Your answer is the lines below, exactly, from the one that contains "Computed values" through the one that contains "2. ordered Hf0.5Zr0.25Ti0.25O2", both included.

-- INPUT FOR THIS TASK follows --

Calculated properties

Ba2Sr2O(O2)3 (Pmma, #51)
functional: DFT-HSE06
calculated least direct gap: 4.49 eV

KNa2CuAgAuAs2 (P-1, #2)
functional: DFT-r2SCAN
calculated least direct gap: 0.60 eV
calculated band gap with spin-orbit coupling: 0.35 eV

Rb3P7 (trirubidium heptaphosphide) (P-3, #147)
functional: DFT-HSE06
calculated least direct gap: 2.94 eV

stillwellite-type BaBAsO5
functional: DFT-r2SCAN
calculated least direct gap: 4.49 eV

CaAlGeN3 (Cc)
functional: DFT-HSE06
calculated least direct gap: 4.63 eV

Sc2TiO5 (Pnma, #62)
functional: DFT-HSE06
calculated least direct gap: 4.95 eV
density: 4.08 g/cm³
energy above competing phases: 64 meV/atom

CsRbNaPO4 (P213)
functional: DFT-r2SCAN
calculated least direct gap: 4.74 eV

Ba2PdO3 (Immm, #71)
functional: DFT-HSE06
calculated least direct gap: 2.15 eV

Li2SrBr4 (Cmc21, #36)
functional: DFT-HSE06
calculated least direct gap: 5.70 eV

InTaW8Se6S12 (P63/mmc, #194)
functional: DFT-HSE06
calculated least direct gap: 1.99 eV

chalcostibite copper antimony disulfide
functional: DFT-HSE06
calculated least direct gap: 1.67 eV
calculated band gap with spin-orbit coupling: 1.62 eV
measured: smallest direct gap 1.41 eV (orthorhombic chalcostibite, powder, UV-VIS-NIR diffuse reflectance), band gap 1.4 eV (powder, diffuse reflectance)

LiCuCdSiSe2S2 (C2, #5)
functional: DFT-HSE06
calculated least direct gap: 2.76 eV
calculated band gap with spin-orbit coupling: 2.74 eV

-- INPUT FOR THIS TASK concluded --
-- INPUT FOR THIS TASK follows --

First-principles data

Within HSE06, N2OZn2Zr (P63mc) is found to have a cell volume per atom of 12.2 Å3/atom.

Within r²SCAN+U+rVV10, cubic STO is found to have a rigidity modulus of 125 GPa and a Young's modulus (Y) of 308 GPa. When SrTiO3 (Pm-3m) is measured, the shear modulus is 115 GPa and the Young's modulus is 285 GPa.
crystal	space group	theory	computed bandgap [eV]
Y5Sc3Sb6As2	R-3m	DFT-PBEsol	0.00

-- INPUT FOR THIS TASK concluded --
-- INPUT FOR THIS TASK follows --

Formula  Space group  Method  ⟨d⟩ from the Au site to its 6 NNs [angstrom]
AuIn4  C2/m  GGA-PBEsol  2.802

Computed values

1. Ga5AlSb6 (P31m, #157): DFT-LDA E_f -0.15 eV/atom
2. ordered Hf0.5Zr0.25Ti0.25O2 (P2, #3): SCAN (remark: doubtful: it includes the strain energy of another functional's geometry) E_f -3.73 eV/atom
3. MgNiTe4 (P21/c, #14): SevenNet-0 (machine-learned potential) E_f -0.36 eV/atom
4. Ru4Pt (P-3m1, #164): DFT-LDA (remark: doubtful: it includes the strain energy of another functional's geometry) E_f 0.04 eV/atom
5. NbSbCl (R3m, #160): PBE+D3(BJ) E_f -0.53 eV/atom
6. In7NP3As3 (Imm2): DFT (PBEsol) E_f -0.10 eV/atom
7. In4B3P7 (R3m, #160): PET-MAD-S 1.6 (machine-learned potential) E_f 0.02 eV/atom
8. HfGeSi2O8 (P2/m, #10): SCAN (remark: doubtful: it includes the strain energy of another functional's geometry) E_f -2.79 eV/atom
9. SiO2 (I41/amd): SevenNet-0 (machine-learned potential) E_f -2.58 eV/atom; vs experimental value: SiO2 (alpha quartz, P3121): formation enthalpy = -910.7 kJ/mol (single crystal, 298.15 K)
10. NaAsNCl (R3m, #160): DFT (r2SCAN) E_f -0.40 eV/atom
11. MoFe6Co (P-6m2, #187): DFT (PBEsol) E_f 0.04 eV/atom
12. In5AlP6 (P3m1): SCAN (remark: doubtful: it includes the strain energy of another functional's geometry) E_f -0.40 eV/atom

-- INPUT FOR THIS TASK concluded --

§ **ANSWER TO THE PROBLEM**
Computed values

1. Ga5AlSb6 (P31m, #157): DFT-LDA E_f -0.15 eV/atom
2. ordered Hf0.5Zr0.25Ti0.25O2 (P2, #3): SCAN (remark: doubtful: it includes the strain energy of another functional's geometry) E_f -3.73 eV/atom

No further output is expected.